Happy Asian Pacific American Heritage Month! To be completely honest, I’ve had my ups and downs with identifying as Asian-American. I’ve gone through times in which I completely owned and flaunted my Asian-ness. I’ve also at times felt like I wanted nothing more than to be a blonde gal with hazel eyes because I was so sick of being APA. Though, upon reflection, these two opposites have one common, yellow thread that runs through them—portrayal of Asians in the media. And for a while, as an Asian-American artist, I was not doing my part.

For a long time, I did not see the beauty in being Japanese. I knew we made things like Dragonball Z and Bleach, but that’s about it. Yes, I once proudly displayed my J-Pop CD booklets in the front of my school binder for all to see, but that came to a halt when, one day, the High School Board of Cool Kids decided that liking Asian things was “fobby,” and therefore, lame. So, I put my anime DVDs in the same box as my “Alvin and the Chipmunks” cassette tapes, and pushed them into the dark part of my closet—you know, that place where you put those shoes you impulse-bought but never wore because they hurt—to stay hidden forever.

When I started to consume media that the cool kids approved, I discovered that I was wrong my whole life, and that Asians were actually never very chic. We were Nelly Yuki, the snitch from Gossip Girl, or Long Duk Dong from Sixteen Candles. We were all either brainiacs or completely socially inept, if not both. We were dehumanized. And this was just coming from television and movies that I enjoyed. I didn’t want to think about how else Asians were being portrayed in things that I didn’t like. All I wanted to do was dissociate from my Asian-ness.

When I went to USC, I only wrote characters that were white. The things I was watching told me that there was no value in being APA, so that’s what I accepted as the truth. I did it because that was the norm and that’s what appeared to sell, but also because I did not want to cause anyone the pain I had suffered from watching those Asian stereotypes on my screen. I didn’t think that I could do anything to change what people thought of us, so I didn’t try. Please cringe, so you don’t do the same.

It was, admittedly, only recently that I’ve begun to see the beauty in my heritage—enough to be able to flaunt it just as I did L’arc En-Ciel’s Smile artwork on my notebooks in eighth grade. I am a fourth generation, Japanese-American. I know what it means to have grandparents who were interned as a result of xenophobia. I know what it means to grow up in the San Gabriel Valley, and to have experienced the wealth of diversity the area has to offer. And now I know what it means to be in a position to tell stories like mine.
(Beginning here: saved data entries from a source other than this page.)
Calculations on interstitial O complexed with interstitial C in Si (silicon) (charge +1, spin 1/2, about Cs symmetry, nucleus: Si with 1 O at 1.77 Å, 1 C at 1.82 Å and 3 Si at 2.32 to 2.59 Å, 1.82 Å from the atom with the most spin, mean of 2 alike) with hybrid DFT (HSE06) (remark: sensitive to the k-mesh; rough, as it's sensitive to the k-mesh; the isotropic part lacks core polarization) yield an isotropic hyperfine constant a(²⁹Si) of 40.0 MHz and a b(²⁹Si) (A∥ = a + 2b) of 0.91 MHz.

Calculations on a Zn atom (bonded to 4 O; 3.94 Å from the defect) at an O vacancy holding one H (charge -1; as H on metal; the missing O was bonded to 2 In and 1 Ga; nearest metals Ga at 1.5 Å, In at 1.8 Å, In at 2.3 Å, Zn at 3.1 Å and Zn at 3.2 Å) in melt-quenched amorphous InGaZnO₄ (quench rate 3 K/ps) with DFT (r2SCAN) (remark: not checked against measurements; a learned potential made the glass; it may ionize in a larger cell; metals trap two of the electrons, and in HSE06 such forms are almost never as stable as charge +1; without the cell's charged background, about 0.2 eV higher per unit of positive charge; with the core hole its sign may differ) yield an initial-state Zn 1s core-level binding energy shift relative to the Zn average in the defect-free film of 0.42 eV and a defect-induced initial-state shift in the Zn 1s binding energy of the same atom of -0.04 eV.

With DFT (r2SCAN), we obtain for diffusion of interstitial Ru in zinc blende boron nitride (path: the lowest for long-range travel, charge +1) (remark: a rival form or path lies close; not checked against measurements) a lowest eigenvalue of the saddle-point elastic dipole tensor relative to the orientation-averaged ground state (positive for lattice expansion) of -27.4 eV, a ΔP_2 (ΔP_1 ≤ ΔP_2 ≤ ΔP_3), principal values of the saddle-point elastic dipole minus the orientation-averaged ground-state dipole, positive = expansive of 2.1 eV and a largest principal value of the saddle-point elastic dipole tensor relative to the orientationally averaged ground-state dipole tensor (positive for lattice expansion) of 13.7 eV.

Calculations on substitutional Ce on the Al site at the 180° domain wall lying in the (112̄0) plane of wurtzite AlN (armchair-type IDB, defect with net charge +1e, defect coverage of one per 107 Å², planar wall displacement) with r2SCAN on r2SCAN+rVV10 geometries (remark: not checked against measurements) yield a DW migration barrier, defect-free, same wall area of 2.048 eV.

Calculations on Ru(C6H6)(chd) adsorbed on Ru(0001) precovered with 1.3 chd per nm² (1.59 nm² cell, chd: 1,3-cyclohexadiene) with r2SCAN+rVV10//rev-vdW-DF2 (remark: the same calculation in rev-vdW-DF2 missed its lab check on clean surfaces; the search may have missed a lower arrangement of the layer) yield an adsorption energy E_ads (negative = bound) of -1.52 eV and a weakening of adsorption relative to the clean surface (positive if weaker) of 0.63 eV.

With harmonic transition-state theory on rev-vdW-DF2, we obtain for the loss of one H atom from adsorbed HCOOH to the Mo(110) surface, leaving HCOO* and H*, at a fluorine precoverage of 7.1 atoms per nm² (in-plane cell area 1.12 nm²) (remark: this method missed its lab check on clean surfaces' barriers; the layer rearranges into a higher form than its reference, and a lower one may exist; any barrier to entering the layer is left out; further bonds break past the saddle) a log10 of the reactive sticking coefficient at 300 °C, neglecting site blocking by the layer of 0.0.

With PBEsol ΔSCF on r2SCAN+rVV10 geometries, we obtain for an I atom (no bond to the surface; accepting 3 H bonds from O) of reacted HI (split into I (with no bond to the surface) and H (on O)) on hydroxylated α-Al2O3(0001), with 15.3 bridging OH per nm² (coverage 0.73 per nm²) (remark: not checked against measurements; other products may be lower) an I 3d5/2 BE shift (reference: I attached to H in HI vapor) of -4.79 eV.

With ωB97X-D3(BJ), we obtain for gaseous Ir(dmae)⁻ (quartet, anion of: (2-dimethylaminoethoxo)iridium) (remark: a ground state's spin is unsure) a ZPE of 3.905 eV.

With hybrid DFT (HSE06), we obtain for Cl_S point defect in suspended monolayer 1T-SnS₂ (remark: a shallow level, mostly set by the cell's size; depends on the cell's size; such values missed their lab check) an ε(+/0) − E_v of 2.09 eV, an E_c − ε(+/0) of 0.43 eV and an ε(+1/0) − E_vac of -5.35 eV.

Calculations on an Al atom occupying an Ta site in amorphous Cu₅₀Ta₅₀ (site average) with PBEsol on r2SCAN geometries (remark: not checked against measurements; a learned potential made the glass; only 2 sites gave a value) yield an energy of substitution with Al and Ta chemical potentials taken from the bulk elements of -0.40 eV.

With ωB97M-V//ωB97X-D3(BJ), we obtain for gas-phase elimination of an atomic iodine anion from RuI₂(CO)₂⁻ to leave RuI(CO)₂ (remark: not checked against measurements) a dissociation energy D_0 of 2.22 eV.

Calculations on a C atom (in C8H24N4Ta; bonded to 3 H and N; one of 8 alike) of reacted Ta(NMe2)5 (split into C8H24N4Ta (on O) and C2H6N (on Si)) on dehydrated amorphous SiO₂ surface exposing strained silicon atoms and bearing 1.4 free OH groups per square nanometer (coverage 0.69 × 10¹⁴ cm⁻²) with PBEsol ΔSCF on r2SCAN+rVV10 geometries (remark: not checked against measurements; one small patch, and a learned potential made the glass; the surface is metastable, as it has a lower form; other products may be lower) yield a core-level C 1s binding-energy shift (relative to C bonded to 3 H and N in gaseous Ta(NMe2)5) of 0.19 eV.

Calculations on polar orthorhombic ZrO₂ (space group Pca2_1) with 12.5% of the cations replaced by Y and 12.5% by Nb (fully relaxed, single Zr₂₄Y₄Nb₄O₆₄ SQS) with DFT (LDA) (remark: not checked against measurements) yield a B_VRH of 209 GPa and a Hill shear modulus, G_H of 103 GPa.

Calculations on w-AlN:In with In at 33.3% of cation sites (fully relaxed, one Al₃₂In₁₆N₄₈ SQS, lowest unconstrained polarization switching pathway found for 48 f.u.) with r2SCAN+rVV10 yield an average volume per cation in the transition-state structure of 24.42 Å³, a c/a at the transition state of 1.643 and a computed band gap (at the transition state) of 2.02 eV.

Calculations on the reaction [C4H10O3P]H* + MoCl5 → [C4H10O3P]MoCl4* + HCl at a full inhibitor layer of butylphosphonic acid (bound by BuPO3H2 + OH* → PC4H10O3* + H2O; 3.3 per nm²) on amorphous HfO₂ with 6.7 OH/nm² (1.19 nm² surface unit cell, gas-phase pressure of 10 Pa) with transition-state theory on HSE06-D3(BJ)//r2SCAN+rVV10 (remark: not checked against measurements; an unconfirmed saddle; one patch of a glass that a learned potential made; with estimated vibrations) yield a log k (base 10, k in s⁻¹) for the surface reaction from the adsorbed state at 400 °C of 5.8.

With DFT (r2SCAN), we obtain for B-doped zinc-blende Al₀.₇₅Sc₀.₂₅N (2.08% of cations replaced) (fully relaxed, single Al₃₅Sc₁₂BN₄₈ SQS) (remark: not checked against measurements) an a-axis lattice constant of 4.480 Å.

With r2SCAN+rVV10, we obtain for an F atom (bonded to 3 Rh of the surface) of the adsorbed product of the step MoF6 → MoF5* + F* on clean Rh(111) (coverage 1.01 × 10¹⁴ cm⁻²) (remark: the product may have lower forms) a smallest r(F–Rh) to a substrate atom of 2.20 Å, a d_max(F–Rh_surf) of 2.25 Å and a height z (z = 0 at the top heavy atom of the adsorbate-free surface) of 1.6 Å.

With r2SCAN+rVV10, we obtain for a surface N atom (bonded to 2 Si, and to Zr of the adsorbate; 1.4 Å below the adsorbate-free surface's top heavy atom) beside the adsorbed product of the step N-ZrCl3* + NH3 → N-ZrCl2(NH2)* + HCl (earlier: ZrCl4 binds at N-H and loses Cl as HCl) on (0001) surface of β-Si₃N₄ with NH₂ and NH coverages of 6.0 and 6.0 nm⁻² (coverage 0.67 × 10¹⁴ cm⁻²) (remark: the product may have lower forms) a min. N-Si bond distance of 1.69 Å, a maximum N–Si bond length of 1.70 Å and a N–Zr(ads) bond length of 2.16 Å.

Calculations on Al–acac bond breaking (Al(acac)I* → AlI* + acac*) on the Al/Rh-terminated RhAl(110) slab (acac: acetylacetonate) with harmonic transition-state theory on RPBE//rev-vdW-DF2 (remark: a pose with a barely broken bond is lower) yield a log₁₀ of the forward rate constant k_f (s⁻¹) at 200 °C of -5.8, a log₁₀ of the forward rate constant k_f (s⁻¹) at 300 °C of -2.4 and a log₁₀ of the forward rate constant k_f (s⁻¹) at 400 °C of -0.1.

With hybrid DFT (HSE06), we obtain for Mg migration by the interstitial mechanism in wurtzite GaN [P63mc] (path: the lowest for long-range travel, charge +2) (remark: not checked against measurements) a migration energy barrier of 2.10 eV.

Calculations on an isolated system of one neutral nickel atom and one neutral strontium atom (lowest-energy spin-unrestricted solution found) with scalar-relativistic r2SCAN yield a net number of unpaired spins at a separation of 0.6 Å of 2, a net number of unpaired spins at a separation of 0.7 Å of 0.00, a net number of unpaired spins at a separation of 0.8 Å of 0.00, a net number of unpaired spins at a separation of 0.9 Å of 0.00, a net number of unpaired spins at a separation of 1 Å of 0.00 and a net number of unpaired spins at a separation of 1.1 Å of 0.00.

Calculations on W-substituted Al₃Ti(110) (Al-terminated, one Al → W, site depth 1.1 Å) with r2SCAN+rVV10 on rescaled rev-vdW-DF2 geometries (remark: the same calculation in rev-vdW-DF2 missed its lab check on pure metals) yield a substitution energy E_sub (W on the Al site, elemental solid reference states) of 0.97 eV and an energy of segregation from the corresponding site 4.0 Å deep to this site (negative if favorable) of -0.19 eV.

Calculations on CH2CNH adsorbed on Si-terminated TaSi2(10-12) with rev-vdW-DF2 yield a d(C_ads–Ta_surf), shortest of 2.48 Å, a d(C_ads–Si_surf), shortest of 1.91 Å, a d(N_ads–Si_surf), shortest of 1.87 Å, a d(N_ads–Ta_surf), shortest of 2.33 Å, an internal C-H bond length of the adsorbate of 1.09 Å and an adsorbate C–C bond length of 1.39 Å.

Calculations on the aqueous cleavage of the Ti-N bond of Ti(NH2)3-NHTi(NH2)3 (a cluster model of a nitrogen-rich nitride of Ti) by OH⁻ (3 extra explicit H2O, [etchant] = 1 M, hydrolysis pathway) with PBE0-D3(BJ)/SMD//B3LYP-D4 (remark: this method missed its lab check; the metal has fewer neighbors than in many solids, so may react far more easily than its film; the metal may hold too few waters; ωB97M-V's barriers on metals are below measured ones; forms with a further bridge, which can be much lower, were left out) yield a Δ‡G at 25 °C (greatest increase from the reactants or any preceding local minimum) of 24.8 kJ mol⁻¹ and a base-10 logarithm of the per-bond Eyring rate in s⁻¹ at 25 °C and an etchant concentration of 1 mol L⁻¹ of 8.4.

With HSE06 on r2SCAN geometries, we obtain for an H atom (neighbours Ga at 1.53 Å (which has 3 O); nearest O at 2.14 and 2.80 Å) at an O vacancy holding one H (charge -1; as H on metal; the missing O was bonded to 1 Ga and 2 Zn; nearest metals Zn at 1.6 Å, Ga at 1.6 Å, Zn at 2.2 Å, Zn at 2.6 Å and In at 3.3 Å) in amorphous 2:1:1 indium-gallium-zinc oxide (remark: such values missed their lab check, which had only other elements; a learned potential made the glass; the structure isn't a minimum in HSE06; it may ionize in a larger cell; metals trap two of the electrons, and in HSE06 such forms are almost never as stable as charge +1) an electric quadrupole coupling constant C_Q of the ²H nucleus of 0.079 MHz and an electric field gradient asymmetry parameter of 0.12.

Calculations on the surface reaction CH₃N(CH₂)CH₃_ads → CH₃N(CH)CH₃_ads + H_ads on NiAl(110), Al/Ni termination with rev-vdW-DF2 (remark: this method missed its lab check) yield a transition-state energy relative to the adsorbed reactant of 0.70 eV.

Calculations on wurtzite AlN co-doped with Ca (16.7% of cation sites) and Hf (16.7% of cation sites) ((0001) layer biaxially strained by +2%, one quasi-random Al₃₂Ca₈Hf₈N₄₈ structure, one polar domain) with DFT (r2SCAN) (remark: not checked against measurements) yield an elastic stiffness C11 of 254 GPa, an elastic stiffness C12 of 115 GPa, an elastic stiffness C13 of 107 GPa, an elastic stiffness C33 of 190 GPa and an elastic stiffness C44 of 94 GPa.

Calculations on SrBi3 [Pm-3m] (r2SCAN structure) with r2SCAN + spin-orbit coupling + Boltzmann transport with a constant relaxation time (remark: the same calculation in r2SCAN missed its lab check on Hall coefficients for a constant mean free path; without dispersion, so weakly bound layers or chains may lie too far apart) yield an ordinary Hall coefficient R_0 in the weak-field limit at 295 K (negative for electron-like carriers) of 2.84 ×10⁻¹⁰ m³/C.

With r2SCAN+rVV10 with PBEsol's Born charges and ε∞, we obtain for perovskite-phase SrTiO₃ ((001) film at +2% biaxial strain, space group Ima2, pseudocubic axes a ≤ b, single domain at 0 K and fixed strain) (remark: this method missed its lab check; the cell is polar, so this may be a frozen ferroelectric's response; omits the quantum motion that keeps real SrTiO3 non-polar) a directionally averaged static relative permittivity ε_r of 77.0, a static dielectric constant ε_s normal to the film plane of 96.6, an ε_a(0) of 67.2, a zero-frequency dielectric constant for E ∥ b of 67.2 and a zero-frequency relative permittivity for E ∥ c of 96.6.

Calculations on an In atom (neighbours O at 2.10, 2.13, 2.13, 2.20, 2.26 and 2.34 Å; nearest metal Zn at 3.07 Å; 4.94 Å from the defect) at an O vacancy (charge +1; the missing O was bonded to 1 In and 2 Zn; nearest metals Zn at 1.8 Å, In at 1.8 Å, Zn at 1.9 Å, Ga at 3.5 Å and Ga at 3.7 Å) in amorphous 1:2:1 indium-gallium-zinc oxide with HSE06 on r2SCAN geometries (remark: a learned potential made the glass; this form is never the stable one in HSE06) yield a s contribution to the local spin moment in the PAW sphere of 0.002 electrons, a p contribution to the atom's net spin in its projector augmented-wave (PAW) sphere of 0.001 electrons and a net spin of d character in the atom's projector augmented-wave sphere of 0.000 electrons.

Calculations on an H atom (neighbours Ga at 1.57 Å (which has 3 O), Zn at 1.77 Å (4 O); nearest O at 2.30 and 2.52 Å; H at 2.03 Å) at an O vacancy holding two H (charge 0; as two H on metals; the missing O was bonded to 3 Ga; nearest metals Ga at 1.8 Å, Ga at 2.0 Å, Ga at 2.4 Å, Ga at 2.8 Å and Zn at 3.2 Å) in amorphous In-Ga-Zn oxide (In:Ga:Zn = 1:4:1) with DFT (r2SCAN) (remark: such values missed their lab check, which had only other elements; a learned potential made the glass) yield an electric quadrupole coupling constant C_Q of the ²H nucleus of 0.097 MHz and an electric field gradient asymmetry parameter of 0.13.

With r2SCAN ΔSCF on r2SCAN+rVV10 geometries, we obtain for an N atom (bonded to 2 C and Ta, and to Ru of the surface; one of 2 alike) of intact adsorbed Ta(NMe2)5 on RuAl(110) (clean surface) (coverage 1.00 × 10¹⁴ cm⁻²) (remark: its lab check passed, but had no case like this; at best metastable, as a reacted form is lower) a N 1s core-level binding energy relative to E_F (calibrated against one experimental peak) of 398.51 eV.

We are not all anime lovers. Though, personally, I thought Full Metal Alchemist: Brotherhood was absolute perfection. We are not all Nelly Yuki. Though, if we characteristics of hers that make us perfectionists inclined to succeed, that is okay, and will get us far in life. We are not all Long Duk Dong. Though—nope. We’re just not. I think it’s time that we own our unique stories and share them.



One thought on “heritage

  1. Happy APAH Month! Identity formation is always interesting to explore and look back on, especially as a minority when we’re bombarded with negative stereotypes in the media. My first memory of struggling with my Asian American identity was in the second grade when I decided I hated having brown hair and dark brown eyes instead of strawberry blonde hair and green eyes (like my dad, which adds another layer of complexity as a hapa). I’m really glad that we’ve grown into our cultural identities and are able to celebrate them and create the positive representation that I wish we’d had as kids.